» **Work request 1**
Using the passage about the USS John S. McCain, explain in one or two sentences why war can seem surreal to the sailors who launch its missiles.
» **Work request 2**
According to the passage about the USS John S. McCain, how many Tomahawk missiles has the ship launched since last Friday?

ABOARD USS JOHN S. MCCAIN, Persian Gulf—A few hundred miles away, the war rages on as U.S. ground forces near Baghdad.

But in the Persian Gulf, where this destroyer inches through the night, fires at unseen targets and then moves on, the war comes in spurts. And it is always distant.

The McCain, commissioned in 1994, had never launched a Tomahawk missile until last Friday. Since then, it has launched 27.

With each strike, sailors learn more about the capabilities of their ship, themselves and their shipmates. And they learn how sterile and distant war can be. How surreal it can seem when they don't know the target, can't see the destruction and only have to push the button.

"I'm surprised I'm not reacting more emotionally either way," said Lt. Henry Nuzum, 26, of Chapel Hill, N.C., who coordinates launches. He has directed three strikes now. "We don't really see the reality of what these missiles do. Maybe two weeks from now wherever I am, I'll just say, `Wow.'"

Technology has made it easier for the sailors aboard the McCain to strike with accuracy, but harder for them to grasp the effects of their work.

"The way war is these days, it's pretty far removed," said Ensign Britt Johnson, 22, of Minnesota, who coordinated radar and helm direction for the three strikes. "I was trying to attach some sort of emotion to it, but I couldn't. I think that makes it easier. But that isn't a good thing. You don't want war to be easy."

The war has become the main duty of the sailors on the bridge, in the Combat Information Center, where the missiles are programmed for launch, and in engineering. Others hover over radar and sonar screens. Five-person security teams patrol the decks around the clock. Two others watch the water for mines.

But the everyday routine is relatively unchanged for many on the McCain. The cooks keep the food coming. The guys in laundry keep the clothes clean. The barbershop is open. There are movies on the big-screen television in the mess decks.

Most aboard haven't seen the Tomahawks launch. At most, they hear the "Tomahawk launch is imminent" announcement if they are awake or feel the vibrations of a launch in their quarters.

» **Information supplied**
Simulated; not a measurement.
{"formula": "Nb2Ru3Ge2", "space_group": "R3m", "property": "Bader charges", "method": {"name": "r²SCAN, with Bader's analysis of the density", "program": "our DFT code", "known_error": "In our tests on over 100 crystals, our DFT code's and VASP's mean charges of an element differed by 0.01 e in the median, and by about 0.3 e at most, in perchlorates, where our DFT code's match a calculation with all the electrons."}, "notes": ["Sites are numbered by element in the order of the structure's list, and are given only where an element's atoms differ by 0.05 e or more.", "A Bader charge is not an oxidation state: in a salt it's usually smaller, and in an alloy it also counts how the atoms share the space.", "Our own script averages the atoms' charges, and gives any maximum of the density on a bond between two like atoms of a non-metal or metalloid to those atoms.", "The remaining notes are on the crystal's structure and ground state.", "In an intermetallic compound, boride, carbide or silicide of a transition metal, the gap in r²SCAN can be too wide as well as too narrow."], "structure": {"cell": {"a": 4.29, "c": 20.887}, "sites": [["Nb", "3a", 0, 0, 0], ["Nb", "3a", 0, 0, 0.4899], ["Ru", "3a", 0, 0, 0.1223], ["Ru", "3a", 0, 0, 0.6185], ["Ru", "3a", 0, 0, 0.8713], ["Ge", "3a", 0, 0, 0.2527], ["Ge", "3a", 0, 0, 0.7411]], "relaxed_in": "r²SCAN", "starting_structure": "a calculated one from the Open Quantum Materials Database"}, "values": {"mean_charges_e": {"Nb": 1.33, "Ru": -0.82, "Ge": -0.11}, "charges_of_unlike_sites_e": {"Ru1": -0.97, "Ru2": -0.9, "Ru3": -0.57, "Ge1": 0.0, "Ge2": -0.22}, "mean_basin_volumes_Å3": {"Nb": 13.5, "Ru": 17.3, "Ge": 16.0}}, "ground_state": {"method": "r²SCAN", "program": "our DFT code", "energy_above_hull_meV_per_atom": 0, "magnetic_order": "none"}, "run_times": {"this_property": ["Our DFT code, r²SCAN single point with Bader charges (7 atoms, 392 k-points): 24 s on 4 vCPUs (AMD EPYC)."]}}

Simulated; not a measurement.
{"formula": "ZnGeAsP", "space_group": "R3m", "property": "surface energy and work function", "of": {"face": "(0 0 0 1)", "terminations": ["Zn, with P at 0.50 Å beneath it as cut", "As, with Ge at 1.06 Å beneath it as cut"]}, "method": {"name": "r²SCAN on a slab", "program": "dft", "known_error": "In our r²SCAN tests, work functions were 0.2 eV too low on average and up to 0.7 (37 faces of 16 crystals), and five elements' mean surface energies within 21% of measurement; compounds' are untested."}, "notes": ["The surface stress is rough: in our test on one face of a metal, it went from 0.8 to 1.9 N/m with the mesh and the thickness.", "The cut breaks 7.5 Zn–As (2.57 Å) bonds per nm², for the two new faces together.", "The slab's two sides differ, so its energy and stress are their means, and any pair of numbers is in the order of the terminations.", "The slab is bare and stoichiometric. A learned potential (PET-OMat) chose its cut and starting positions, from which r²SCAN relaxed it, with its middle held. A reconstruction may have been missed, and no other thickness was tried."], "caution": "The crystal's structure or ground state is in some doubt; see the notes after the results.", "values": {"mean_surface_energy_J_per_m2": 0.4, "work_function_eV": [3.17, 5.42], "mean_tensile_surface_stress_averaged_over_directions_N_per_m": 0.3, "outer_atoms_move_out_from_slab_middle_A": [{"Zn": -0.27}, {"As": 0.06}]}, "structure": {"cell": {"a": 3.927, "c": 19.224}, "sites": [["Zn", "3a", 0, 0, 0], ["Ge", "3a", 0, 0, 0.4774], ["As", "3a", 0, 0, 0.8661], ["P", "3a", 0, 0, 0.3593]], "relaxed_in": "r²SCAN", "starting_structure": "a calculated one from the Alexandria database", "slab": {"atoms": 8, "thickness_A": 12.8, "surface_cell": {"a": 3.93, "b": 3.93, "gamma": 120.0}}}, "ground_state": {"method": "r²SCAN", "program": "dft", "energy_above_hull_meV_per_atom": 48, "magnetic_order": "none"}, "notes_on_the_results": {"notes": ["The remaining notes are on the crystal's structure and ground state.", "Another structure of this formula, one from the Materials Project in space group I2_12_12_1, lies 41 meV per atom below the crystal.", "The ground state's bands, in r²SCAN, touch or overlap only slightly, and that functional can close a real gap."]}, "run_times": {"this_property": ["The learned potential PET-OMat, first guess at the structure, which DFT may not use (4 atoms): 8 s on 4 vCPUs (AMD EPYC).", "The learned potential PET-OMat, screening and relaxations of candidate slabs, 3 runs (at most 112 atoms): from 53 s (1 face) to 2.4 min (12 faces) on 16 vCPUs (AMD EPYC), summing to 4.6 min.", "r²SCAN relaxation in a fixed cell (8 atoms, 100 k-points, cell with vacuum, 5 steps): 15 s on 4 vCPUs (AMD EPYC).", "r²SCAN relaxation in a fixed cell, 4 runs (cell with vacuum): from 36 s (20 atoms, 60 k-points, 5 steps) to 2.1 min (40 atoms, 30 k-points, 8 steps) on 16 vCPUs, summing to 6.8 min.", "r²SCAN single point, 3 runs: from 11 s (8 atoms, 196 k-points, cell with vacuum) to 57 s (4 atoms, 2,352 k-points) on 4 vCPUs (AMD EPYC), summing to 94 s.", "r²SCAN single point, 5 runs: from 33 s (8 atoms, 1,120 k-points) to 1.9 min (40 atoms, 56 k-points, cell with vacuum) on 16 vCPUs, summing to 5.9 min.", "Together these used 4.7 vCPU-hours.", "These runs were for 5 cuts of its faces together."]}}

» **Exercise result 1**
It can seem surreal because the sailors don't know the target, can't see the destruction and only have to push the button.

» **Exercise result 2**
It has launched 27.